Does the Silent Treatment Work? 

When angry, people sometimes offer “the silent treatment.” An angry mother-in-law offers it to their daughter-in-law, friends offer it to friends after a disagreement, and spouses sometimes use it against their spouse. But many ask the question, “Does it work?”

The silent treatment should not be confused with taking a time out. If you feel too angry to have a civil conversation, by all means, exit the scene. Nothing productive will result from yelling, screaming and name calling. So if you are very angry or your spouse is very angry, walk away without talking. Take some time to calm down. But once you are calm, you need to resume attention and work with your partner on problem-solving.

The silent treatment is different. Long after the initial anger has subsided, people using the silent treatment to ignore the other person. They pretend the person doesn’t exist and don’t pay them any attention. So many people ask, “Does this actually work?” The question alone shows that the silent treatment is meant to create change. Usually, it is geared toward someone wanting to get their way. It is often a means of punishment.

Reasons People Use the Silent Treatment

Sometimes people want to teach their partner a lesson. For example, “You made us late so now I won’t talk to the whole car ride. Then next time you’ll be willing to leave on time.” It is used as a form of revenge.

::::::

▶ [DIRECTIONS FOR THIS TASK] Please check these three statements against the text about the silent treatment above, answering yes or no for each and quoting the words that decide it: (a) Taking a time out is the same thing as the silent treatment. (b) If your spouse is very angry, you should walk away without talking. (c) The silent treatment is rarely a means of punishment.

▶ [RECORDED DATA]
::::::

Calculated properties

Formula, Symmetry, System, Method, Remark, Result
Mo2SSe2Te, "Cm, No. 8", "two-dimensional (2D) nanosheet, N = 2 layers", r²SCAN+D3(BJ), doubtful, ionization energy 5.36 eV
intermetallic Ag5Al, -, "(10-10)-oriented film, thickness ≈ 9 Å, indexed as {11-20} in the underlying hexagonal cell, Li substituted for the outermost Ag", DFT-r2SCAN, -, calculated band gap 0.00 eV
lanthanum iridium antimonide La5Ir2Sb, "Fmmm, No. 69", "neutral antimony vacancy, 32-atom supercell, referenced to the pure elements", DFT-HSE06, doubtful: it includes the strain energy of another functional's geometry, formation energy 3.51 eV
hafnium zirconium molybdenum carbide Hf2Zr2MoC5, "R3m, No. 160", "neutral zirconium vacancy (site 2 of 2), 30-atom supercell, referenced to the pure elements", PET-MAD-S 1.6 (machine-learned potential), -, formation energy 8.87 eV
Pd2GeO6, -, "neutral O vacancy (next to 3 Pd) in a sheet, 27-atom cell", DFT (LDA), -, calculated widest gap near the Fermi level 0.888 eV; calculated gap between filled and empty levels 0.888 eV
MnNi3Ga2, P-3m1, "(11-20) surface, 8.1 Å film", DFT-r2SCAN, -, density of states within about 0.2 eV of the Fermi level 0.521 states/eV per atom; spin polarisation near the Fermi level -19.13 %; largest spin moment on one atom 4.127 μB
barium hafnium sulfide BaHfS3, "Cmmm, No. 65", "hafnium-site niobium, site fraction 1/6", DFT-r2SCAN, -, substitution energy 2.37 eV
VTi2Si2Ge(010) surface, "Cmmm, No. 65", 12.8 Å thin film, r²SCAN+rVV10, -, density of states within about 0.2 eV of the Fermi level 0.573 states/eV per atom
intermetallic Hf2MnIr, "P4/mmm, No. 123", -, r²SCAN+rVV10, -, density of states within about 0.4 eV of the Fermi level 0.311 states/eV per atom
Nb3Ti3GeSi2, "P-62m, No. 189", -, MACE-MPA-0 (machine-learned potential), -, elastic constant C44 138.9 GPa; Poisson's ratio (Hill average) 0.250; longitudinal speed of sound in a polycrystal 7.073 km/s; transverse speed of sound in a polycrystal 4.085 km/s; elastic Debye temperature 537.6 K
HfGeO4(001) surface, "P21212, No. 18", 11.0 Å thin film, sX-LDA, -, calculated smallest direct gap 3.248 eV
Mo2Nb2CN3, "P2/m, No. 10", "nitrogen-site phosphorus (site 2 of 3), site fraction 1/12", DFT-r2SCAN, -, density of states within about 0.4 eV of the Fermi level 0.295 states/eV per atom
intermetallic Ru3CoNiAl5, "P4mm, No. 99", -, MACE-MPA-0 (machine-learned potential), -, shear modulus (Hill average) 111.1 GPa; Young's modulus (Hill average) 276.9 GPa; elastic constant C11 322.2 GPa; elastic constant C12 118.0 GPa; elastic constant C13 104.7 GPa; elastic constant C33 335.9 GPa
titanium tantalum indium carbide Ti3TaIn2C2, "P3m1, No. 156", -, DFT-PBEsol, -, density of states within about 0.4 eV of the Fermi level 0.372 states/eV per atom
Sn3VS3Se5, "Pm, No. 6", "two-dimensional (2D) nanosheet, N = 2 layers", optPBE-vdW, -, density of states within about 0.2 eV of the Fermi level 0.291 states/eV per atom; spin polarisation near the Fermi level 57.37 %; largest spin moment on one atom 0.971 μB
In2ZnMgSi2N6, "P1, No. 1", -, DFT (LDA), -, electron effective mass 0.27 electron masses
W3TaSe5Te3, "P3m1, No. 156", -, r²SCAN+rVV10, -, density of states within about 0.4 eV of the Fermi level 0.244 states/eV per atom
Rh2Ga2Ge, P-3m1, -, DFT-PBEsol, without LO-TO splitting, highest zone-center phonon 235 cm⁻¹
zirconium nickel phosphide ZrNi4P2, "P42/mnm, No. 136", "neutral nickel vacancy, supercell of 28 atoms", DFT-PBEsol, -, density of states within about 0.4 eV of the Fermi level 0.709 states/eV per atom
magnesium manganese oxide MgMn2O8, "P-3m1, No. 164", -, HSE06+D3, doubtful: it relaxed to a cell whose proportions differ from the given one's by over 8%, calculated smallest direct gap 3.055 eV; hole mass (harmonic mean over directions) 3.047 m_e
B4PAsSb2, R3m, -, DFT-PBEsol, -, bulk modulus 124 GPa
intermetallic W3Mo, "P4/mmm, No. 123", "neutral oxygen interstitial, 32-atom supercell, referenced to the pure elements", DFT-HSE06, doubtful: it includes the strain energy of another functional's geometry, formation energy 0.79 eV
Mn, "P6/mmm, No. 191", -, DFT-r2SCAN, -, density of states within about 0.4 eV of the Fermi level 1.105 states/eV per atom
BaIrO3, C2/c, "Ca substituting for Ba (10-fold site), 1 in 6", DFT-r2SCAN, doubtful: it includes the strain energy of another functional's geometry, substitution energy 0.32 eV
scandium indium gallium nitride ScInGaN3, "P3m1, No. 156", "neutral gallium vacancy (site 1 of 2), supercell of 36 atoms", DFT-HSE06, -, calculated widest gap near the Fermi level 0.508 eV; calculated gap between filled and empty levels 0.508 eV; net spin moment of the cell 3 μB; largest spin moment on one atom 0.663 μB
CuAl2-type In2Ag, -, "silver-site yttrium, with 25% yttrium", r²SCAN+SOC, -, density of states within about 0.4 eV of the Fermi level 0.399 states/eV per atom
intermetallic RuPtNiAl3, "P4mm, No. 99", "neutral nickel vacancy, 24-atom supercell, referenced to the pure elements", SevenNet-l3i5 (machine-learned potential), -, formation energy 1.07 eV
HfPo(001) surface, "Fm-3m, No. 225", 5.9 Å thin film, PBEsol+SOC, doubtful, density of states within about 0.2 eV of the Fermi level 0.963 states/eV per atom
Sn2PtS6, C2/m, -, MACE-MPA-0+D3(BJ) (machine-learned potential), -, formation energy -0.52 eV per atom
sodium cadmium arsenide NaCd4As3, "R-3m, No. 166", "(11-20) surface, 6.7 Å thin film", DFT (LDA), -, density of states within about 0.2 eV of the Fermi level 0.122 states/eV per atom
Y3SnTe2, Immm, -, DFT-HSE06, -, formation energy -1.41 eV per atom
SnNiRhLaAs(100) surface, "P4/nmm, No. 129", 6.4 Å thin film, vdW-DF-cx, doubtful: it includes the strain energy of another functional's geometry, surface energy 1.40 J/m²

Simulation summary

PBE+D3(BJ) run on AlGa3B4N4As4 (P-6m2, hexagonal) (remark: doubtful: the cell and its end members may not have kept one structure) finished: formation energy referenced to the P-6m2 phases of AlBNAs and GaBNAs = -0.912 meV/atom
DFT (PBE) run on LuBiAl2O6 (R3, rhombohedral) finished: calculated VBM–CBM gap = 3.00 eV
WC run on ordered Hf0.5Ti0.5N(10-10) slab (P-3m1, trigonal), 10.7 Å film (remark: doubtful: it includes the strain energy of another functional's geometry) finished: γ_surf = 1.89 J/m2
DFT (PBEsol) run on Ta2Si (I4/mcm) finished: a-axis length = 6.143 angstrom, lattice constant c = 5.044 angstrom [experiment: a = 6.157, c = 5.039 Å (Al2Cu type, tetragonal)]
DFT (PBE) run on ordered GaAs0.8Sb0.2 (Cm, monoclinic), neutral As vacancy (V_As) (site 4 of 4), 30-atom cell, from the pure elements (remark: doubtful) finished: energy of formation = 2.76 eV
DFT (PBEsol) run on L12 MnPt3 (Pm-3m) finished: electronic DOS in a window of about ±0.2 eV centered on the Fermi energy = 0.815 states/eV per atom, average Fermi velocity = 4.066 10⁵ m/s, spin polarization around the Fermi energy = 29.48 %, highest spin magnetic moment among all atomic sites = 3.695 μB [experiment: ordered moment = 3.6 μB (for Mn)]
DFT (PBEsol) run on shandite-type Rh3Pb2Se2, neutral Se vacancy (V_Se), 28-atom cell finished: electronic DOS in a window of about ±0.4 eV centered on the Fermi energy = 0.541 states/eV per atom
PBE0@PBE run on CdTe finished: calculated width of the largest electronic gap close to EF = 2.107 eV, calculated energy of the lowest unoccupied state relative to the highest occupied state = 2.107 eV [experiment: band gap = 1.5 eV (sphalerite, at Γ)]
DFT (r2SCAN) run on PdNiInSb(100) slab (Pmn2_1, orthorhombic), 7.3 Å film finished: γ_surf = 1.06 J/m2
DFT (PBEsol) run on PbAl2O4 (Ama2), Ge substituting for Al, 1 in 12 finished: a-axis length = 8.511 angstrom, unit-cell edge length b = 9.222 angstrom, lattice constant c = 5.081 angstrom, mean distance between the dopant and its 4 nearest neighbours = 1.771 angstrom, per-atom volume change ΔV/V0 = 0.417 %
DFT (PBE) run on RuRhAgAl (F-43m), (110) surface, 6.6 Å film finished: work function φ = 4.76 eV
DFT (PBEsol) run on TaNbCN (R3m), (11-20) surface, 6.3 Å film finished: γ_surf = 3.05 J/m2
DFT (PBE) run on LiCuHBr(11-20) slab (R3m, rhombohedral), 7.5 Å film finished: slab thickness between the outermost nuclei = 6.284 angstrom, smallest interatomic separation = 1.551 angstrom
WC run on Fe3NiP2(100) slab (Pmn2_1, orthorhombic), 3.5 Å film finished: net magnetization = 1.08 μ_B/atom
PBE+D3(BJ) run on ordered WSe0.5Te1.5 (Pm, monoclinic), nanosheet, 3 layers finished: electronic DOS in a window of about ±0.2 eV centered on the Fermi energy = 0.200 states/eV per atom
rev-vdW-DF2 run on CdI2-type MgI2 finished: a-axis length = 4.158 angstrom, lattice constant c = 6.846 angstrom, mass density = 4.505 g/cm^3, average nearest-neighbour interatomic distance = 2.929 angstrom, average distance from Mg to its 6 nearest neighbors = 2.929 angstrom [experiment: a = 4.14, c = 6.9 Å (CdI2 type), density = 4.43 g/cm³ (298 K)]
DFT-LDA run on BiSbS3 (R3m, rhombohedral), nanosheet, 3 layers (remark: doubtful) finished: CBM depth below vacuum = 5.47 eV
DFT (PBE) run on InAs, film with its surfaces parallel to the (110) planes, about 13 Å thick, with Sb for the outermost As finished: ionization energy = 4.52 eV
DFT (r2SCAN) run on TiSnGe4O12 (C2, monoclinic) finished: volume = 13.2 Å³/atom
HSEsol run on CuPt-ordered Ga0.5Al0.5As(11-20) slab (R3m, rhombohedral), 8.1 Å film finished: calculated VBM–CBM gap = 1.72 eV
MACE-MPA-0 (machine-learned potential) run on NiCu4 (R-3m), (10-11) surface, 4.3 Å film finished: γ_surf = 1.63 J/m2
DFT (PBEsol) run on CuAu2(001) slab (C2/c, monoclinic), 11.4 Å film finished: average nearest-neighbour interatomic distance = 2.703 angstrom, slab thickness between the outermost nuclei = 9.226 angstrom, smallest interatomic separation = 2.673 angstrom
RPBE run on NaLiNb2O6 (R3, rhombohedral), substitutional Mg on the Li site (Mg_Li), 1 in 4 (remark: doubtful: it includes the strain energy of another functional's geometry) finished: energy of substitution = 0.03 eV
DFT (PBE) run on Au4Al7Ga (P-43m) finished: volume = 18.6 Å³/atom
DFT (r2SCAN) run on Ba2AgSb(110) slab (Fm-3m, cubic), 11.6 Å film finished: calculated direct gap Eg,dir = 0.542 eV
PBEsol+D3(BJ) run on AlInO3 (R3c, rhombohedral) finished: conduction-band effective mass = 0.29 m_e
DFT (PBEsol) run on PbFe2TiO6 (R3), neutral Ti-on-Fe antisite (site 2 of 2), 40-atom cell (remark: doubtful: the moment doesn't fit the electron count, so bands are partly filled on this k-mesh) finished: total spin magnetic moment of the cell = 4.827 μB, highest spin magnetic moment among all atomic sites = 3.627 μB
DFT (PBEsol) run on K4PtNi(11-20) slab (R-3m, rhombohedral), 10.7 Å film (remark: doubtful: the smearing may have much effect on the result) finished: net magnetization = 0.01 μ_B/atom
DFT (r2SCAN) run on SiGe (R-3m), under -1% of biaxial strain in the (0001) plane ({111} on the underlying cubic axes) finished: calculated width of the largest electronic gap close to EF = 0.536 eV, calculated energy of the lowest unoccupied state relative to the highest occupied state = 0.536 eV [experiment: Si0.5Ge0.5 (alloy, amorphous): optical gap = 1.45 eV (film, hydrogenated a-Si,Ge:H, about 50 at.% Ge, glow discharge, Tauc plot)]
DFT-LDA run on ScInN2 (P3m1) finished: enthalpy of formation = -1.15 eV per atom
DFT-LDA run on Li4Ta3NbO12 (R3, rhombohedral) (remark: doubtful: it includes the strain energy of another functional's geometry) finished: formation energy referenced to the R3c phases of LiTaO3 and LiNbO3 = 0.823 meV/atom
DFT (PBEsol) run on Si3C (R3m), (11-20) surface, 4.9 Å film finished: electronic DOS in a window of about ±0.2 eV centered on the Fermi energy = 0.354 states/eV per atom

::::::

▶ [RESULT]
(a) No: "The silent treatment should not be confused with taking a time out."
(b) Yes: "if you are very angry or your spouse is very angry, walk away without talking."
(c) No: "It is often a means of punishment."